City leaders say they're trying to reduce that pollution and keep the White River safe so people can enjoy it. However, it requires a sewer system overhaul, including construction and money to fix the issue.

You can't miss the construction while driving through downtown Muncie. Some drivers complain it's a headache, but Muncie leaders are saying there would be a much bigger problem if it wasn’t happening.

"A hotel could be built, but it would've been a disaster because the problems we have at this point in time would've been multiplied dramatically,” said Bill Smith, president of the Muncie Sanitary District.

With new buildings going up, the sewer systems need to be upgraded.

"A lot of the downtown sewers were built in the 1880s and go into a sewer called the primary outfall sewer," said Mike Cline, vice president of the Muncie Sanitary District Board of Commissioners.

"When it was announced that the ARC training center would be built here, we knew our downtown storm sewer system was too small to handle that," he said.

Besides the need to change with growth, the sanitary board of commissioners says it's a vital part of keeping the city's natural resources safe.

Millions of gallons of storm water gets polluted one way or another or it's laced raw sewage through the outdated system and it's flowing into Buck Creek and the White River. Now, millions of dollars are needed to overall that system. The original estimate was $160 million.

"The Muncie Sanitary district is dedicated to improving the water quality of the White River, and that could be a combination of combined sewer overflow reduction, storm water treatment and new sewer construction, and if we can do all that while helping downtown grow again, then we've got the best of all worlds,” Cline said.

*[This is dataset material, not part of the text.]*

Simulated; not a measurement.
{"formula": "RbTl2LaCl6", "space_group": "R3", "property": "relaxed structure and formation energy", "method": {"name": "r²SCAN+rVV10", "program": "our DFT code"}, "notes": ["A learned potential took the relaxation's first steps, and DFT finished it. No distortion of lower symmetry was looked for, except any that an order of spins or orbitals brings, so the crystal may be unstable against one.", "The values with spin–orbit coupling rest on a further run, with no atom moved. All the others leave it out. In our tests on six compounds, our DFT code and VASP differed by 0.01 eV per atom on average in the coupling's effect on the formation energy.", "The hull is built from a list of measured and predicted phases of these elements, in the same method. Most of those were relaxed by a learned potential and then loosely by DFT, which in a few left the potential's cell as it was.", "Without spin–orbit coupling, which lowers free atoms of Tl, Pb, Bi and Po, the cohesive energy is too high.", "A label such as Tl1 counts that element's sites, in the structure's order.", "Our list of phases has no other structure of this formula, so none was compared.", "Without spin–orbit coupling, the gap in r²SCAN+rVV10 of a halide of Tl or Pb is typically about 10% too narrow.", "With spin–orbit coupling a gap in r²SCAN+rVV10 is usually too narrow, so it needn't be nearer the real one than the gap without."], "caution": "Some of these results are doubtful; see the notes after them.", "structure": {"cell": {"a": 8.025, "c": 18.564}, "sites": [["Rb", "3a", 0, 0, 0], ["Tl", "3a", 0, 0, 0.2264], ["Tl", "3a", 0, 0, 0.7417], ["La", "3a", 0, 0, 0.5168], ["Cl", "9b", -0.0044, 0.2622, 0.6157], ["Cl", "9b", 0.0602, 0.7231, 0.1127]], "relaxed_in": "r²SCAN+rVV10", "before_relaxation": {"source": "a calculated one from the Alexandria database", "space_group": "R3", "cell": {"a": 8, "c": 20.595}, "sites": [["Rb", "3a", 0, 0, 0], ["Tl", "3a", 0, 0, 0.2087], ["Tl", "3a", 0, 0, 0.716], ["La", "3a", 0, 0, 0.5095], ["Cl", "9b", 0.0041, 0.2714, 0.598], ["Cl", "9b", 0.0569, 0.7115, 0.1075]]}}, "values": {"formation_energy_eV_per_atom": -2.036, "energy_above_hull_meV_per_atom": 83, "cohesive_energy_eV_per_atom": 3.8, "band_gap_eV": 4.48, "gap_is_direct": false, "least_direct_gap_eV": 4.54, "density_g_per_cm3": 4.07, "volume_Å3_per_atom": 34.51, "magnetic_order": "none", "formation_energy_with_spin_orbit_eV_per_atom": -2.0, "band_gap_with_spin_orbit_eV": 4.24, "least_direct_gap_with_spin_orbit_eV": 4.35, "dimensions_of_bonding": 3, "is_polar": true, "nearest_neighbours_Å": {"La–Cl": 2.78, "Tl–Cl": 3.14, "Rb–Cl": 3.16}, "neighbours": {"Rb": "6 Cl (3 at 3.16 and 3 at 3.26 Å) [RbCl₆ octahedron, angles 79 to 111°]", "Tl1": "6 Cl (3 at 3.14 and 3 at 3.27 Å)", "Tl2": "6 Cl (3 at 3.16 and 3 at 3.22 Å)", "La": "6 Cl (3 at 2.78 and 3 at 2.81 Å) [LaCl₆ octahedron, angles 82 to 99°]", "Cl1": "1 La at 2.81 Å, 2 Tl at 3.14 and 3.16 Å and 1 Rb at 3.16 Å", "Cl2": "1 La at 2.78 Å, 2 Tl at 3.22 and 3.27 Å and 1 Rb at 3.26 Å"}, "lowest_mixture_of_other_formulas": [{"formula": "Rb2LaCl5", "space_group": "Pnma", "share_of_atoms": 0.4, "formation_energy_eV_per_atom": -2.628, "structure_is_from": "the Materials Project"}, {"formula": "Tl2LaCl5", "space_group": "Pnma", "share_of_atoms": 0.4, "formation_energy_eV_per_atom": -2.063, "structure_is_from": "Alexandria"}, {"formula": "TlCl", "space_group": "Pm-3m", "share_of_atoms": 0.2, "formation_energy_eV_per_atom": -1.214, "structure_is_from": "the Materials Project"}], "energy_above_that_mixture_meV_per_atom": 83}, "notes_on_the_results": {"notes": ["The crystal's relaxation moved far from the starting structure.", "Through its 6 Cl, Tl1 shares edges with 3 La, and corners with 6 Tl (Tl–Cl–Tl 113 to 131°). Through its 6 Cl, Tl2 shares a face with 1 La, and corners with 6 Tl (Tl–Cl–Tl 113 to 131°) and 3 La. Through its 6 Cl, La shares a face with 1 Tl, edges with 3 Tl, and corners with 3 Tl. That count leaves out Rb.", "The formation energy is relative to bcc Rb, hcp Tl, double hcp La and Cl₂ molecules.", "No moments survive from a start with parallel spins.", "The band gap is indirect, from Γ to a point near k = (0.57, −0.41, 0.85). The least direct gap lies at Γ. Here k is in the reciprocal axes of the conventional cell."], "on_the_method": {"known_error": "On compounds with a large volume per atom in our tests, it missed measured formation enthalpies by 0.06 eV per atom and volumes by 1.7% on average. Its competing phases and elements may have used any of our builds. Put on one zero, their energies agreed within 0.13 meV per atom in nine of ten, but about one magnetic run in fifty ended in another state."}}, "run_times": {"relaxation_and_ground_state": ["The learned potential PET-MAD, first guess at the structure, which DFT may not use (10 atoms): 12 s on 4 vCPUs (AMD EPYC).", "Our DFT code, r²SCAN+rVV10 single point, 2 runs (10 atoms, 3×3×3 k-mesh): 6 s and 14 s (spin-polarised) on 4 vCPUs.", "Our DFT code, r²SCAN+rVV10 relaxation, 2 runs (10 atoms, 3×3×3 k-mesh): 10 s (2 steps) and 21 s (7 steps) on 4 vCPUs (Intel Xeon).", "Our DFT code, r²SCAN+rVV10 relaxation (10 atoms, 5×5×5 k-mesh, 2 steps): 9 s on 16 vCPUs (Intel Xeon).", "Our DFT code, r²SCAN+rVV10 single point with band energies (10 atoms, 3×3×3 k-mesh, bands at 47 k-points): 10 s on 16 vCPUs (Intel Xeon).", "Our DFT code, r²SCAN+rVV10 single point with band energies (10 atoms, 3×3×3 k-mesh, bands at 18 k-points): 12 s on 4 vCPUs (Intel Xeon).", "Our DFT code, r²SCAN+rVV10+SOC single point with band energies, 2 runs (10 atoms, 3×3×3 k-mesh): 10 s (bands at 11 k-points) and 13 s (with a search for the band edges over many further k-points) on 16 vCPUs.", "Together these used 16 vCPU-minutes."]}}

The city has until 2031 to reach the mandated standards set for clean water, but the $160 million price tag would fall on taxpayers over the years. City leaders say they're working to reduce that number.

In Indianapolis, work has been done to clean up the White River as well. Crews have been working on a $1.6 billion project to create a tunnel system that can hold sewage before it’s treated. Cities across Indiana are dealing with outdated sewage systems.